Fed chairman Jerome Powell commented that a rate cut could be on the table in September if the stars align for inflation and the economy.
However, he reiterated that if inflation proved stickier than expected, then rates could still be maintained at current levels.
Three straight months of better inflation data have bolstered the case for an eventual rate cut before the end of this year.
However, investors may wish to hold their breath for now as incoming data for August and September will still be scrutinised closely to assess if a rate cut is appropriate.
Berkshire Hathaway (NYSE: BRK.B)
In a surprise move, Berkshire Hathaway, the investment company owned by famous investor Warren Buffett, announced that it had slashed its stake in Apple (NASDAQ: AAPL) by nearly 50%.

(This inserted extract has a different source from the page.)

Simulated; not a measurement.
{"formula": "Sr2Bi2O7", "space_group": "Imma", "property": "point defect", "of": {"defect": "interstitial Sr"}, "method": {"name": "HSE06 supercell at one k-point, with the atoms held where r²SCAN left them after a search in PBEsol, and corrected for its size", "program": "VASP 6.6.1, with our DFT code for the band gap and the permittivities, and pydefect 0.10.1 for the correction"}, "notes": ["Charges from +2 to 0 were calculated, in a supercell of 88 atoms whose images lie 11.1 Å apart. There, at one mean-value k-point, away from Γ, VASP relaxed six defect structures with PBEsol, and then, with r²SCAN, the best at each charge that the defect held. A relaxation stops, often at its first step in the second functional, once it is predicted to gain under 4 meV more in the first or 8 meV in the second, and that gain is counted. One that runs out of steps may have up to 50 meV left. The size correction (after Kumagai and Oba) uses a static permittivity of 15 to 24 by axis.", "Only its likeliest places were calculated, so a lower one may have been missed. Only the nearest neighbours are listed, so longer bonds may be left out.", "A shallow level's depth isn't the hybrid's own, since the model takes its mass and permittivity from the study in r²SCAN."], "caution": "Some of these results are doubtful; see the notes after them.", "values": {"host_band_gap_eV": 1.67, "stable_charges": [2, 1, 0], "further_charges_may_be_stable": true, "transition_levels": [{"charges": "+2/+1", "above_valence_band_eV": 1.62, "below_conduction_band_eV": 0.05, "kind": "shallow donor"}, {"charges": "+1/0", "above_valence_band_eV": 1.66, "below_conduction_band_eV": 0.01, "kind": "shallow donor"}]}, "structure": {"cell": {"a": 7.814, "b": 10.811, "c": 7.892}, "sites": [["Sr", "4a", 0, 0, 0], ["Sr", "4c", 0.25, 0.25, 0.25], ["Bi", "4b", 0, 0, 0.5], ["Bi", "4d", 0.25, 0.25, 0.75], ["O", "4e", 0, 0.25, 0.8526], ["O", "8h", 0, 0.0949, 0.2747], ["O", "16j", 0.2115, 0.1185, 0.5599]], "relaxed_in": "r²SCAN", "starting_structure": "a guess, made by putting other elements into another crystal's structure, and relaxing or resizing it with learned potentials"}, "ground_state": {"method": "r²SCAN", "program": "our DFT code", "energy_above_hull_meV_per_atom": 0, "magnetic_order": "none"}, "notes_on_the_results": {"notes": ["VASP then ran HSE06 on two of the defect's structures and on the perfect cell, with the atoms held. Those are the states that were stable in r²SCAN or might become so, and the hybrid hasn't tested any other charge. The valence-band top is the perfect cell's highest level, moved by r²SCAN's step from its k-point to the true top, and the gap of 1.7 eV is HSE06's by our DFT code. These values leave out spin–orbit coupling, which widens the ground state's gap by 0.04 eV.", "As the Fermi level rises through the gap, the defect's charge goes from +2 to +1, then 0. (+2/+1) is shallow: no deeper state of its electron was found, and a hydrogen-like model with a calculated band mass of 0.3 free-electron masses binds it by roughly 0.05 eV. (+1/0) is shallow: no deeper state of its electron was found, and a hydrogen-like model with a calculated band mass of 0.3 free-electron masses binds it by roughly 0.013 eV. No negative state was found to be stable in the gap.", "Counting from the valence-band top, the study from r²SCAN's energies, in the same gap, has (+2/+1) shallow, about 0.05 eV from the conduction-band bottom by a hydrogen-like model; (+1/0) shallow, about 0.013 eV from the conduction-band bottom by a hydrogen-like model.", "At a charge of +2, it has 6 O at 2.34 to 2.40 Å.", "In HSE06 some of the charge is in a band at a charge of +1, so that state is left out.", "No run was made at a negative charge, since the search stops where PBEsol shows no level of the defect's own for more electrons, so such a state isn't ruled out.", "These further numbers aren't settled. A state at a charge of +1 isn't counted, since some of the charge is in a band. If it is counted, then by HSE06's own states, at +2 and +1, (+2/+1) lies 0.14 eV inside the conduction band. The energy of so spread an electron depends on the cell. At its one k-point, the perfect crystal's lowest empty level lies 0.48 eV above the conduction-band bottom, and the electron gains up to 0.10 eV by exchange with itself.", "The remaining notes are on the crystal's structure and ground state.", "At its size, the gap in r²SCAN is typically 20 to 40% too narrow, by our tests, and can be under half the real one."], "on_the_method": {"known_error": "This sort of defect wasn't checked systematically, but donors' levels deeper than 0.1 eV were 0.3 eV from measured ones on average, and anion vacancies' 0.5 eV."}}, "run_times": {"this_property": ["Our DFT code, r²SCAN single point (22 atoms, 3×3×3 k-mesh): 12 s on 4 vCPUs (AMD EPYC).", "Our DFT code, HSE06 single point with band energies (22 atoms, 48 k-points, bands at 3 k-points): 16 min on 16 vCPUs (AMD EPYC).", "Our DFT code, r²SCAN single point with band energies (22 atoms, 4×4×4 k-mesh, bands at 4 k-points): 23 s on 4 vCPUs (AMD EPYC).", "Our DFT code, r²SCAN DFPT Γ-point phonons, permittivity and Born charges with their ground state (22 atoms, 4×4×4 k-mesh, further k-points of its own for the field's response): 2.1 min on 16 vCPUs (AMD EPYC).", "pydefect, finite-size charge corrections, 7 runs: 2 to 4 s each on 4 vCPUs (AMD EPYC), summing to 19 s.", "Its runs, timed or not, include those on the perfect crystal, and the semilocal search for the defect's structures."]}}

Berkshire sold US$75.5 billion worth of stock in the world’s largest company during 2Q 2024, sending its cash pile swelling to a record US$276.9 billion.
In addition to Apple, Berkshire has also significantly reduced its stake in Bank of America (NYSE: BAC), trimming this position by 8.8% since the middle of July.
Berkshire first disclosed its stake in Apple back in 2016 and has chalked up a massive unrealised gain on this position.
At the end of 2021, Berkshire had roughly 908 million shares of the technology company.
After the sale, the company is left with roughly 400 million shares of Apple which are valued at US$83.9 billion.
At May’s shareholder meeting for Berkshire Hathaway, Buffett had alluded to Apple remaining as the company’s top investment holding but implied that tax issues had motivated the divestment.
The sale will help the conglomerate avoid paying higher capital gains taxes.
Apple recently released its earnings for the third quarter of fiscal 2024 (3Q FY2024) ending 29 June 2024.
Revenue rose 4.9% year on year to US$85.8 billion while operating profit jumped 10.2% year on year to US$25.3 billion.
Net profit improved by 7.9% year on year to US$21.4 billion.
Apple’s Services revenue, which touched a new record, increased by 14.1% year on year to US$24.2 billion.
The business also generated a positive free cash flow of US$84.9 billion for the first nine months of the fiscal year.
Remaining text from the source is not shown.